◆ Exercise instructions ◆
Work through the material beneath and count the lines that include "learned"; the answer is that number alone.

◆ Material shown ◆
----
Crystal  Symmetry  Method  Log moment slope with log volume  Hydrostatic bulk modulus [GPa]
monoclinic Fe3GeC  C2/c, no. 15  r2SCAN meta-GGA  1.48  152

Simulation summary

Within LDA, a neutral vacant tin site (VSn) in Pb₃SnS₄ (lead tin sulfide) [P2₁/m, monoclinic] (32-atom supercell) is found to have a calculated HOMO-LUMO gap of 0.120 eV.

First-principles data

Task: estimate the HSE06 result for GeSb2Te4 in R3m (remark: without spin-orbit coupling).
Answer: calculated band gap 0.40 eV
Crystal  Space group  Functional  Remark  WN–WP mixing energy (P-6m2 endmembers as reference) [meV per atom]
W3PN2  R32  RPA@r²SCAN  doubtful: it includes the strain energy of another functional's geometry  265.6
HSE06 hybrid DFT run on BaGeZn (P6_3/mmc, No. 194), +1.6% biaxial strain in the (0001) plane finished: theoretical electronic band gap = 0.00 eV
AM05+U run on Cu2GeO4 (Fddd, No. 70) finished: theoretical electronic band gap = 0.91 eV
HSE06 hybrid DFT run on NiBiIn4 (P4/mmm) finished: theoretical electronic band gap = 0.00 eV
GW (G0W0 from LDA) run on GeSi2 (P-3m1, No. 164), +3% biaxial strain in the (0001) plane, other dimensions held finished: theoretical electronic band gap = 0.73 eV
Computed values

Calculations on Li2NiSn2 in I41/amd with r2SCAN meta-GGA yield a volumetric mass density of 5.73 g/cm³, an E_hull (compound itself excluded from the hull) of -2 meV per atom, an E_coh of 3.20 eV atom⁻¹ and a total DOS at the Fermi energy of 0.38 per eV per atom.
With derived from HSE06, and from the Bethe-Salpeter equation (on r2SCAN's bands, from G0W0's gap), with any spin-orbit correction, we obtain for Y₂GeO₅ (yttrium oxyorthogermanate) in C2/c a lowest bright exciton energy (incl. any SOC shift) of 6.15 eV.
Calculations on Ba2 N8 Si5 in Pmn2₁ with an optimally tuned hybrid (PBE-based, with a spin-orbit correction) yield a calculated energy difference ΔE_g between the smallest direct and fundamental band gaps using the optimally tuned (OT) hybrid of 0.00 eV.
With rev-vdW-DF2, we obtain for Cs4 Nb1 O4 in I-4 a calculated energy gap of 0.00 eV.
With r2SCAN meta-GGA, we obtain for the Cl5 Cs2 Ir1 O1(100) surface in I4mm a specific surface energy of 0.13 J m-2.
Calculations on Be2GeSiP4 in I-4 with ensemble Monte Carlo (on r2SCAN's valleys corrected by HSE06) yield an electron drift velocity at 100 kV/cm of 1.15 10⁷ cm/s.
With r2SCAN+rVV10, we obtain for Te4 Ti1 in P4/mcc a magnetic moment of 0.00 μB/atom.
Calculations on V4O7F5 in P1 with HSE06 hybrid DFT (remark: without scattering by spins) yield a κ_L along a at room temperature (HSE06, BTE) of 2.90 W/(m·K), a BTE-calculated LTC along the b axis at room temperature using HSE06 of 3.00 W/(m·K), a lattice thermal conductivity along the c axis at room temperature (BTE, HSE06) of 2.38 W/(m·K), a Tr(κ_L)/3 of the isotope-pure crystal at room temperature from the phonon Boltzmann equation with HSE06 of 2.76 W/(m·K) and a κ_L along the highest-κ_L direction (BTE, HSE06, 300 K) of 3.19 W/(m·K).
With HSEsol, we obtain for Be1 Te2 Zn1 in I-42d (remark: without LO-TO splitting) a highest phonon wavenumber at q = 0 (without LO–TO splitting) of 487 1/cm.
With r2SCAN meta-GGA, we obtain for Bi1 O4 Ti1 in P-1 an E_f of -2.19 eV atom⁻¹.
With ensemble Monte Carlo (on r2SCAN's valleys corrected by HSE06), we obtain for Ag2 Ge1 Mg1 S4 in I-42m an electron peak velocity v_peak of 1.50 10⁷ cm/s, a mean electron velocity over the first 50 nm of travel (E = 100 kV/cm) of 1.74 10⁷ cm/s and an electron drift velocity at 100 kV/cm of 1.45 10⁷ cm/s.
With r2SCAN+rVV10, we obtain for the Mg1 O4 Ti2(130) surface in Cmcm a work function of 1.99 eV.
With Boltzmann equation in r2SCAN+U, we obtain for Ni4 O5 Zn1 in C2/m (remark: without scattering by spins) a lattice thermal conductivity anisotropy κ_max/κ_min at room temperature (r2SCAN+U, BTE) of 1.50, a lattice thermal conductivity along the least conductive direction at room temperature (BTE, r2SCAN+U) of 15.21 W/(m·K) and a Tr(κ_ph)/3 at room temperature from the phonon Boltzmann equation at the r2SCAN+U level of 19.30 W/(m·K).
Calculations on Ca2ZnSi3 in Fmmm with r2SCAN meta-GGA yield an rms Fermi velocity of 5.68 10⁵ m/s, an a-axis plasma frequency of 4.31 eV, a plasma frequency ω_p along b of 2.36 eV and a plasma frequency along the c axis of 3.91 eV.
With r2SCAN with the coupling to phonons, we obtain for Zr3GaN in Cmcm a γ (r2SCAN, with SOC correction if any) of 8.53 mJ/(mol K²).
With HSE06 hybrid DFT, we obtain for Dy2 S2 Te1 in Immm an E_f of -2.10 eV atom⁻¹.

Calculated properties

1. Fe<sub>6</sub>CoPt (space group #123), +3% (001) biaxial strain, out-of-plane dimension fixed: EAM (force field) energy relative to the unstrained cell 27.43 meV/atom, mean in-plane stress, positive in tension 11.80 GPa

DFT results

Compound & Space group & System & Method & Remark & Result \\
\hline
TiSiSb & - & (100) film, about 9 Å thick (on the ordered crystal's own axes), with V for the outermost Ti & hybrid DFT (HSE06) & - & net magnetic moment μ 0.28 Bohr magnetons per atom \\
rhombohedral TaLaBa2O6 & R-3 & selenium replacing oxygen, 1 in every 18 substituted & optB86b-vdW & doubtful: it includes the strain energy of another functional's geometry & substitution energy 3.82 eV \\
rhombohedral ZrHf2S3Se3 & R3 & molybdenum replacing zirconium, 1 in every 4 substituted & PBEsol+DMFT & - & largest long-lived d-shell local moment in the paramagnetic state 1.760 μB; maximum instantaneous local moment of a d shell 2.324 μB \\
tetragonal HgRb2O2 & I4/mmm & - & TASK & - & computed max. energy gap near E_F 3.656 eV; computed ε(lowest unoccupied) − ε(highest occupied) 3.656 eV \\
----
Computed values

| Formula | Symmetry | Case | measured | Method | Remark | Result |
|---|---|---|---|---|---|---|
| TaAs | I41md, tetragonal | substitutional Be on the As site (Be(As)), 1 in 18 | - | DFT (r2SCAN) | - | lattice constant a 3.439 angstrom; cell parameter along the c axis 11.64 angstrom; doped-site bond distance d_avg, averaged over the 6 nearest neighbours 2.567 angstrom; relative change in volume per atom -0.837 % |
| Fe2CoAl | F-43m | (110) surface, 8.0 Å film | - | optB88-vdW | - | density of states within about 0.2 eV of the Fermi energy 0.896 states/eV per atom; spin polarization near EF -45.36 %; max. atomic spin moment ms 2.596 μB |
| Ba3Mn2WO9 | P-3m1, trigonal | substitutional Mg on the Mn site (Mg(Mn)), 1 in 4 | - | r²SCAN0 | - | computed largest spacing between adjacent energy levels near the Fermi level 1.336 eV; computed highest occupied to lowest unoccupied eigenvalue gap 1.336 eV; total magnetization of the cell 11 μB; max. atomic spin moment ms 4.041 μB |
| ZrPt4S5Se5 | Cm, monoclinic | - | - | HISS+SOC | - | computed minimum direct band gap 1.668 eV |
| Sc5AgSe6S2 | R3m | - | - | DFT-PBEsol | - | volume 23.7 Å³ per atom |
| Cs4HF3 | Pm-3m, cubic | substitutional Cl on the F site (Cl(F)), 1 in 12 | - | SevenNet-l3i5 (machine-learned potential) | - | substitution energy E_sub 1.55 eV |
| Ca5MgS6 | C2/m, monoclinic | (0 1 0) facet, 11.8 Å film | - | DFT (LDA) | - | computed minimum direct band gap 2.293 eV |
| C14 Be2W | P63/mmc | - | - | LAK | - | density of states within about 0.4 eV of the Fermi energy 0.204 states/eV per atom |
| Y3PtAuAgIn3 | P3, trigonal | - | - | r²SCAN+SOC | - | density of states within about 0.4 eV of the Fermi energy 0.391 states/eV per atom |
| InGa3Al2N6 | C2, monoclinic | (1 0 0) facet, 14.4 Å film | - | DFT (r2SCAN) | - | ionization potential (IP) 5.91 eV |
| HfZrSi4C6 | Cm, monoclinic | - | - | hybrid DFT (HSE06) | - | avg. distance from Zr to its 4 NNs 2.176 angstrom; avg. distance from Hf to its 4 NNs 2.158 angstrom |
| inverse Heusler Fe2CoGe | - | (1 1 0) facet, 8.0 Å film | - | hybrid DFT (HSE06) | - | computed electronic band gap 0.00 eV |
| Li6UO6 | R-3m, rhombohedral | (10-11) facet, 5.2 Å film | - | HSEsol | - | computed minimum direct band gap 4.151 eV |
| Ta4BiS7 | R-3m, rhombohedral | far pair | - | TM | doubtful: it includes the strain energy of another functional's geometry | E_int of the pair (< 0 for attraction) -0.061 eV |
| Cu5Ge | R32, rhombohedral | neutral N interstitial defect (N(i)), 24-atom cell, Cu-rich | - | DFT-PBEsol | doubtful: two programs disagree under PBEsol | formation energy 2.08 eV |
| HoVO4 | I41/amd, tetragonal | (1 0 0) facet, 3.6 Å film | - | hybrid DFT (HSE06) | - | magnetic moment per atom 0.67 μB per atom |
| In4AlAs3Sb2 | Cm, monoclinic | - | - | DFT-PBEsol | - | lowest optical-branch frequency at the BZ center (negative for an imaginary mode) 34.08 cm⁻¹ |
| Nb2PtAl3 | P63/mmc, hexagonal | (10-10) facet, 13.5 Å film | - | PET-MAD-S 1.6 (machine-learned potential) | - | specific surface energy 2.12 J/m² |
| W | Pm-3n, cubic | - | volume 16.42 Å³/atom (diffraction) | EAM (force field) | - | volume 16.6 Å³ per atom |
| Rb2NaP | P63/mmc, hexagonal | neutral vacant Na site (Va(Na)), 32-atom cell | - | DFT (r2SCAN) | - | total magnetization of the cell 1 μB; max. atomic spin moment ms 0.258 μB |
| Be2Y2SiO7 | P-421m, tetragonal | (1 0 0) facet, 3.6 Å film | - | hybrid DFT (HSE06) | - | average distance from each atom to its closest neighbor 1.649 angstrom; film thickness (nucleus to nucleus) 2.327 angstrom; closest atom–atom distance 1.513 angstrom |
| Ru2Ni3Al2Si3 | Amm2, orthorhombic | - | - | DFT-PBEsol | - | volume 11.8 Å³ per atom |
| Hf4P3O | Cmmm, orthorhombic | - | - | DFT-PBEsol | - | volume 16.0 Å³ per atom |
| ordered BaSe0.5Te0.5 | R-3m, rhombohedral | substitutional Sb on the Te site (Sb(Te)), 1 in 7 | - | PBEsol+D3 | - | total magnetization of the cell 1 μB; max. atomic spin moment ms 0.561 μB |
----
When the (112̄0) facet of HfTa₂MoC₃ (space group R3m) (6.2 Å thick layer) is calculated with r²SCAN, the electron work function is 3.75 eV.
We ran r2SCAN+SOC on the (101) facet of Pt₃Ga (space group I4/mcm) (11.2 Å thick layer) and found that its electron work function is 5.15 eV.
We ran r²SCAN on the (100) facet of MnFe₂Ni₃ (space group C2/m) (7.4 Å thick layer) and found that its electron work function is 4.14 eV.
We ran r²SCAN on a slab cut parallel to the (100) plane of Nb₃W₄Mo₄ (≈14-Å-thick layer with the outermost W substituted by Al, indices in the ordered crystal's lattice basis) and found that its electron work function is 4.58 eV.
----
◆ Result below ◆
2